Sound check

An easy way to see if your soundcard is working (without relying on third-party apps) is to open the Media preferences panel, turn up the volume, then open a Terminal and press control-G.
If you now hear a beep coming from your external speakers, you have a working sound card. If the beep comes from the internal beeper/speaker, your soundcard is not working with BeOS. Of course, the latter case only means it is currently not working, not that you cannot get it to work by using a 3rd party driver or some such.


Be’s Jon Wätte adds:
To see whether your sound card is supposed to work under version R4 of BeOS, all you have to do is open up a Terminal, and type:

 ls -l /dev/audio/old 

If some name like „awe64“ or „cs4226“ or „sonic_vibes“ or „ymf714“ shows up, your sound card is recognized and should be making sound.
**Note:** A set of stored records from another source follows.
Simulation summary

Q: What does PBEsol give for Ta2NbCo9 (space group P-3m1) (2.5 GPa)?
A: The average volume per atom is 11 Å³ per atom.

Task: estimate the GFN1-xTB (tight binding) result for GaAl2As3 (space group Imm2) (uniaxially strained by -1.2% along [100]).
Answer: average volume per atom 22 Å³ per atom

Task: estimate the PET-MAD-S 1.6 (machine-learned potential) result for zinc-blende SnC (space group F-43m).
Answer: average volume per atom 16 Å³ per atom

Q: What does r2SCAN give for ordered Sr0.5Ca0.5O (space group R-3m)?
A: The lowest Γ-point phonon frequency excluding acoustic modes (imaginary reported as negative) is 140.2 1/cm.

Q: What does rigid-ion Morse (force field) give for CaZnO2 (space group P-4m2) ((001) biaxial strain, ε = +0.75%) (remark: doubtful: it relaxed to a cell whose proportions differ from the given one's by over 8%)?
A: The average volume per atom is 13 Å³ per atom.

Task: estimate the MACE-MPA-0 (machine-learned potential) result for AgInCr4Se8 (space group F-43m) ((111) biaxial strain, ε = -1.5%).
Answer: average volume per atom 22 Å³ per atom

Task: estimate the PBEsol result for CoO (space group P63/mmc) (on the lattice of FeO).
Answer: net magnetization 0.0 Bohr magnetons per atom

Q: What does PET-OMat-S (machine-learned potential) give for a sheet of MoTe2 (+1.5% biaxial strain in its plane)?
A: The strain energy is 5.227 meV/atom and the average in-plane stress (tensile positive) is 1.480 N/m.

DFT results

We ran transition-state theory on HSE06-D3(BJ)//r2SCAN+rVV10 on the reaction O-H* + HfCp(NMe2)3 → O-Hf(C5H5)(NMe2)2* + HNMe2 (HfCp(NMe2)3 = (cyclopentadienyl)tris(dimethylamido)hafnium) at a full inhibitor layer of butylphosphonic acid (bound by BuPO3H2 + OH* → PC4H10O3* + H2O; 3.4 per nm²), less one molecule per cell, on amorphous SiO2 with 4.1 OH per 100 Å² of surface (1.45 nm² cell, gas at 10 Pa) (remark: not checked against measurements; a spectator ligand has slipped on or left its metal; one patch of a glass that a learned potential made; the slab has a lower form; with estimated vibrations) and found that its log10 of the rate constant of the reaction from the adsorbed state in s⁻¹ (250 °C) is -2.7.
When the reaction N-H* + Ru(PhEt)(Et-chd) → N-Ru(Et-chd)(PhEt·H)* (Ru(PhEt)(Et-chd) = (1-ethyl-1,4-cyclohexadiene)(ethylbenzene)ruthenium) at a full inhibitor layer of acetylacetone (enol) (bound by Hacac + NH2* → C5H7O2* + NH3; 3.4 per nm²), less one molecule per cell, on amorphous Si3N4, surface groups: 4.3 NH2/nm² + 4.3 NH/nm² (1.16 nm² cell, gas at 10 Pa) is calculated with transition-state theory on optB88-vdW//r2SCAN+rVV10 (remark: not checked against measurements; a higher saddle may lie on the way; its edge-sharing tetrahedra may be unusually reactive; one patch of a glass that a learned potential made; the slab has a lower form; with estimated vibrations), the log10 of the rate constant of the reaction from the adsorbed state in s⁻¹ (250 °C) is -13.0.
We ran transition-state theory on optB88-vdW//r2SCAN+rVV10 on the reaction O-H* + MoOF4 → O-MoOF3* + HF at a full inhibitor layer of aniline (bound by aniline + OH* → C6H6N* + H2O; 4.5 per nm²), less one molecule per cell, on amorphous Al2O3 with 7.2 OH per 100 Å² of surface (1.11 nm² cell, gas at 10 Pa) (remark: not checked against measurements; a higher saddle may lie on the way; one patch of a glass that a learned potential made; the slab has a lower form; with estimated vibrations) and found that its log10 of the rate constant of the reaction from the adsorbed state in s⁻¹ (400 °C) is 1.8.
We ran transition-state theory on optB88-vdW//r2SCAN+rVV10 on the reaction [C2H3O2]* + Hf(OiPr)4 → OiPr* + [C2H3O2]Hf(OiPr)3* (Hf(OiPr)4 = tetraisopropoxohafnium) at a full inhibitor layer of acetic acid (bound by AcOH → C2H3O2* + ½ H2; 7.4 per nm²), less one molecule per cell, on bare W(110) (1.48 nm² cell, gas at 10 Pa) (remark: not checked against measurements; from a constrained structure, not a true saddle; with estimated vibrations) and found that its log10 of the rate constant of the reaction from the adsorbed state in s⁻¹ (250 °C) is -33.4.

DFT results

| formula | space group | system | functional | remark | result |
|---|---|---|---|---|---|
| Nb₂Cr₂CN | No. 99 | -1.5% biaxial strain in the (001) plane | DFT (LDA) | - | density of states N(E) averaged over approximately EF ± 0.2 eV 0.369 states/eV per atom; strain-induced change in total energy 11.49 meV/atom; direction-averaged in-plane stress σip (positive for tension) -11.75 GPa |
| WZrS4 | P-6m2 | +3% biaxial strain in the (0001) plane | DFT (LDA) | doubtful: the k-mesh, or the interpolation on it, may be too coarse | density of states N(E) averaged over approximately EF ± 0.2 eV 0.197 states/eV per atom |
| Hf₂TaS₅Se | No. 156 | +3% uniaxial strain along [1-100], other dimensions held | DFT-PBE | - | density of states N(E) averaged over approximately EF ± 0.2 eV 0.280 states/eV per atom |
| Au4SnSb | R3 | at 4 GPa | DFT-r2SCAN | - | density of states N(E) averaged over approximately EF ± 0.2 eV 0.351 states/eV per atom |
| Cu3F2Br4 | I4/mmm | - | DFT-PBEsol | - | density of states N(E) averaged over approximately EF ± 0.2 eV 0.653 states/eV per atom |
| CdSnP₂ | No. 160 | -2.4% uniaxial strain along [1-100] | PBE+D3(BJ) | - | density of states N(E) averaged over approximately EF ± 0.2 eV 0.124 states/eV per atom |
| θ-Al₂Cu | - | +1% biaxial strain in the (001) plane | DFT-PBEsol | doubtful: the k-mesh, or the interpolation on it, may be too coarse | density of states N(E) averaged over approximately EF ± 0.2 eV 0.331 states/eV per atom |
| Co4GeSi | P-6m2 | - | DFT-r2SCAN | - | density of states N(E) averaged over approximately EF ± 0.2 eV 0.812 states/eV per atom |
| BaIn2Al2 | Imm2 | +3.6% biaxial strain in the (001) plane | DFT-PBE | - | density of states N(E) averaged over approximately EF ± 0.2 eV 0.348 states/eV per atom |
| GaSn₄ | No. 68 | - | DFT-PBEsol | doubtful | density of states N(E) averaged over approximately EF ± 0.2 eV 0.551 states/eV per atom |
| Ni₃Zn | No. 221 | on the lattice of Ni3Si | optB88-vdW | - | density of states N(E) averaged over approximately EF ± 0.2 eV 1.003 states/eV per atom; mean carrier speed at the Fermi energy 2.553 10⁵ m/s; spin polarisation near the Fermi level -34.48 %; largest local magnetic moment (spin contribution) 0.411 μ_B |
| CrNi3Tl2Se4 | P-4m2 | +0.5% uniaxial strain along [001] | DFT-PBE | - | density of states N(E) averaged over approximately EF ± 0.2 eV 0.933 states/eV per atom; spin polarisation near the Fermi level 41.12 %; largest local magnetic moment (spin contribution) 2.792 μ_B |
| VWN₂ | No. 44 | -1% biaxial strain in the (010) plane | rev-vdW-DF2 | - | density of states N(E) averaged over approximately EF ± 0.2 eV 0.485 states/eV per atom; mean carrier speed at the Fermi energy 4.205 10⁵ m/s |
| BaAlGe | P-6m2 | - | PBEsol+D3(BJ) | - | density of states N(E) averaged over approximately EF ± 0.2 eV 0.564 states/eV per atom; mean carrier speed at the Fermi energy 4.327 10⁵ m/s; polycrystalline shear modulus in the Voigt-Reuss-Hill approximation 39.76 GPa; Young's modulus (Voigt–Reuss–Hill average) 95.09 GPa; elastic tensor component C11 119.4 GPa; elastic tensor component C12 34.76 GPa |
| FePt2 | P-3m1 | - | MS2 | - | density of states N(E) averaged over approximately EF ± 0.2 eV 0.712 states/eV per atom; mean carrier speed at the Fermi energy 5.414 10⁵ m/s; spin polarisation near the Fermi level -35.10 %; largest local magnetic moment (spin contribution) 3.167 μ_B |
| ZrTaSi2 | Pmmm | - | revPBE | - | density of states N(E) averaged over approximately EF ± 0.2 eV 0.495 states/eV per atom; mean carrier speed at the Fermi energy 5.829 10⁵ m/s |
formula & symmetry & case & experimental value & theory & remark & result \\
\hline
CdRb$_{2}$O$_{2}$ & I4/mmm & - & - & GGA-PBEsol & - & elastic-constant Debye temperature T$_{D}$ 190.7 K \\
chalcopyrite copper gallium sulfide & - & - & volume 18.75 Å³/atom (diffraction) & SCAN+rVV10 & - & cell volume per atom 18.3 Å³/atom \\
PtMo$_{3}$Hf$_{2}$ & R$\bar{3}$m & - & - & WC & doubtful: it includes the strain energy of another functional's geometry & ΔH$_{f}$ -0.35 eV atom⁻¹ \\
Zr2PtIrSi2 & Pmn21 & - & - & GGA-PBEsol & - & ΔH$_{f}$ -1.21 eV atom⁻¹ \\
Zn4SeS2Te & Cm & +3.6% uniaxial strain along [100] & - & Stillinger-Weber (force field) & - & lowest optical phonon frequency at Γ (imaginary shown as negative) 82.96 cm-1 \\
ordered Ga$_{0.5}$Al$_{1.5}$NP & Cmm2 & - & - & MN15-L & - & electronic density of states near the Fermi level (within about 0.2 eV) 0.064 states/eV per atom \\
indium germanate (In$_{2}$Ge$_{2}$O$_{7}$) & C2/m & on the lattice of Y2Ge2O7 & - & r2SCAN+D3(BJ) & - & lowest optical phonon frequency at Γ (imaginary shown as negative) 66.26 cm-1; average ε$_{∞}$ 3.780; mean long-wavelength refractive index 1.944 \\
Ga$_{6}$Se$_{5}$S & P3m1 & at 3 GPa & - & HSE06+D3(BJ) & - & lowest optical phonon frequency at Γ (imaginary shown as negative) 27.34 cm-1 \\
TlLiMg$_{2}$Se$_{4}$ & Cm & - & - & GGA-PBEsol & - & transverse acoustic velocity v$_{T}$ in polycrystalline form 1.702 km s⁻¹; elastic-constant Debye temperature T$_{D}$ 191.1 K \\
ordered Cd$_{0.75}$Hg$_{0.25}$S$_{0.5}$Te$_{0.5}$ & P3m1 & +2% uniaxial strain along [0001] & - & DFT-LDA & - & calculated band gap 0.00 eV \\
ordered Zn$_{0.75}$Hg$_{0.25}$S$_{0.75}$Te$_{0.25}$ & Pmm2 & on the lattice of Cd3HgS3Te & - & DFT-LDA & - & calculated band gap 0.00 eV \\
Pb3Se4 & C2/m & on the lattice of Sn3Se4 & - & AM05 & - & calculated band gap 0.00 eV \\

If it’s not, you may not have a Beep or Startup sound configured in the Sounds preferences panel: open that panel and choose some sounds and you should be all set.
If you still cannot hear anything, open the Media preference panel, Audio section, and make sure to uncheck all „Mute“ checkboxes in „Output“ and „Mixer“ that may be active.
Of course, the best test is to read the hardware compatibility list found on the Be web site.


Bjoern Wilmsmann (wilmsmann@pwx-webhosting.de) adds:
If your supported soundcard is not working under BeOS, check for resource conflicts in the Devices preferences panel and set it to another IRQ, or put the card in P&P mode (either via jumpers or the BIOS).